Using the hosta shoots recipe below, answer these questions.
1. How long is the marinating time?
2. How much cooking oil is listed for searing?
3. Which four ingredients does the first instruction say to combine?

Text provided:
--- --- ---

Seared hosta shoots marinated with soy, hot chilies, garlic and ginger, finished with fresh herbs, and toasted nuts make for a great spring appetizer or salad.
Prep Time10 mins
Cook Time5 mins
Marinating time30 mins
Course: Appetizer, Salad
Cuisine: American
Keyword: Hosta shoots, Hostas
Servings: 4

Ingredients

  • 8 oz hosta shoots
  • 1 tablespoon soy sauce or equivalent
  • 1 tablespoon or more toasted nuts or seeds of your choice
  • Pinch of hot chili
  • 2 tablespoons cooking oil for searing
  • Fresh lemon juice to taste
  • 2 tablespoons flavorful nut oil like toasted sesame, acorn, walnut, etc
  • 1 teaspoon maple syrup or equivalent
  • 1 small clove garlic grated
  • A few gratings of fresh ginger
  • Serving
  • Fresh herbs like cilantro Italian parsley, mint, chives, tarragon, or a combination, coarsely chopped

Instructions

  • Combine the maple, garlic, ginger and chili.
  • Sear the hosta shoots on medium-high heat until deeply browned on one side, then flip and brown on the other side.
  • Add the soy, toss for a second or two to evaporate it and coat the hostas, then remove to a shallow dish like a pie plate to cool.
  • The shoots should still be a bit crunchy. Try your best to undercook them.

--- --- ---

Records supplied:
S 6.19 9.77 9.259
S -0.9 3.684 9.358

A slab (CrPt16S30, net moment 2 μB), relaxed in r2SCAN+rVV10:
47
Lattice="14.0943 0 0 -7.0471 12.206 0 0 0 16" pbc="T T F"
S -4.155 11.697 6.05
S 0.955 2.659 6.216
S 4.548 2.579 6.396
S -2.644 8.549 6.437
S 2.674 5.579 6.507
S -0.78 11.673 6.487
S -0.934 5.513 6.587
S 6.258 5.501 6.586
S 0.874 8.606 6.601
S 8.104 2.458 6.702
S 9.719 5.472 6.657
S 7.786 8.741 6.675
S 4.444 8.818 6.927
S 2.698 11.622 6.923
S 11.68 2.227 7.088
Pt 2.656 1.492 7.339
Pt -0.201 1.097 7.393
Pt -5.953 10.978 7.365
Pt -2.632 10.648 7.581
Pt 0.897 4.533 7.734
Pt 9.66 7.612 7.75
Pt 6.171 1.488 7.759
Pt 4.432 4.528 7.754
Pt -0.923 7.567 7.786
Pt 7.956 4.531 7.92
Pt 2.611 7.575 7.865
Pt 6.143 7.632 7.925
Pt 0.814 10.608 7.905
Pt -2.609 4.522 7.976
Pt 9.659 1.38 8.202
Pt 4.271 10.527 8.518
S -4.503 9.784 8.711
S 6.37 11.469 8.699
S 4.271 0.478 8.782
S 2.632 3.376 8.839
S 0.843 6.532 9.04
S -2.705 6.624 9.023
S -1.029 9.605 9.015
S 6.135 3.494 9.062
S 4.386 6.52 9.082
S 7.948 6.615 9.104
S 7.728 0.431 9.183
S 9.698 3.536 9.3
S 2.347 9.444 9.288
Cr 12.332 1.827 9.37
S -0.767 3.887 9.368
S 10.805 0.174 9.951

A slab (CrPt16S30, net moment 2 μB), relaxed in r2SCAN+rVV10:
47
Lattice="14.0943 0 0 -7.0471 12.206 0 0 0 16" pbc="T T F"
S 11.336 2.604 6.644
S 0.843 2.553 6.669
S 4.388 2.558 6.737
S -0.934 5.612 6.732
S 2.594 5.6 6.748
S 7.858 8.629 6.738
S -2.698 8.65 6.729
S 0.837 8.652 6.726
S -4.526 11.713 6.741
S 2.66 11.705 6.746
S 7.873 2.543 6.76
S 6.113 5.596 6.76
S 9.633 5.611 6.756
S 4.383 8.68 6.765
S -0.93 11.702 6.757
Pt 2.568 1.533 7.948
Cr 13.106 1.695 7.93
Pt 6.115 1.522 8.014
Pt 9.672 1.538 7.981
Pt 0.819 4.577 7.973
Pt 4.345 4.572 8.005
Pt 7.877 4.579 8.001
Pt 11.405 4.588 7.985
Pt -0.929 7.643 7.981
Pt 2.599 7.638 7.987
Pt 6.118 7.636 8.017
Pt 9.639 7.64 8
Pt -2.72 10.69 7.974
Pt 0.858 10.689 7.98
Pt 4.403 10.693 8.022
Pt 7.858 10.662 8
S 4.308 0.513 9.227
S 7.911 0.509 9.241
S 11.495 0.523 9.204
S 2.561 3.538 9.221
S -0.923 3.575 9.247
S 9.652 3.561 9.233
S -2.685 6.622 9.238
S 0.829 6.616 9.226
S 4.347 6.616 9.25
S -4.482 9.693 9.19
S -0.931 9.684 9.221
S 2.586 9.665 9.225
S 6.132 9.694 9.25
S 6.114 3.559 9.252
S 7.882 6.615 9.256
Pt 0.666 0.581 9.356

--- --- ---

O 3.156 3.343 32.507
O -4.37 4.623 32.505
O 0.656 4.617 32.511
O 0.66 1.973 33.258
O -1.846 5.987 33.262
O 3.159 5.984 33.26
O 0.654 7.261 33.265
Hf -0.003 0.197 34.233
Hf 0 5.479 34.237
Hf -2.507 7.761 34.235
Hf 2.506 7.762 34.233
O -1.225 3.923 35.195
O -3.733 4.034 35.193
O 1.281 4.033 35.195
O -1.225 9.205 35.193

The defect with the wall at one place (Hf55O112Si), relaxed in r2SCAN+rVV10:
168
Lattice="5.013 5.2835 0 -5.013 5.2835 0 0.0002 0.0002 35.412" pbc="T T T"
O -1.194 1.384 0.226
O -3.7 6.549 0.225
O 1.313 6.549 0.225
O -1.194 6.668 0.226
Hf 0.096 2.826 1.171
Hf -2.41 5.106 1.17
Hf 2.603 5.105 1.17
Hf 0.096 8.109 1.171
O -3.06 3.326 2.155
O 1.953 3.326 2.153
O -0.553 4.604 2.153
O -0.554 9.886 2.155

--- --- ---

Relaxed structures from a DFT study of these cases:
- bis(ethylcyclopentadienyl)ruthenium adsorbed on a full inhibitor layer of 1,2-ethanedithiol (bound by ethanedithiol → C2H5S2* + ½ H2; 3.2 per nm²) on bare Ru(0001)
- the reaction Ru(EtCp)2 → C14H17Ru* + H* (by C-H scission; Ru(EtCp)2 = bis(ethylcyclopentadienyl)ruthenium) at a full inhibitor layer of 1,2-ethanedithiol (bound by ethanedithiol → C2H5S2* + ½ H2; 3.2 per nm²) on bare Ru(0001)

--- --- ---

Answer space:
1. The marinating time is 30 minutes.
2. The recipe lists 2 tablespoons of cooking oil for searing.
3. It says to combine the maple, garlic, ginger and chili.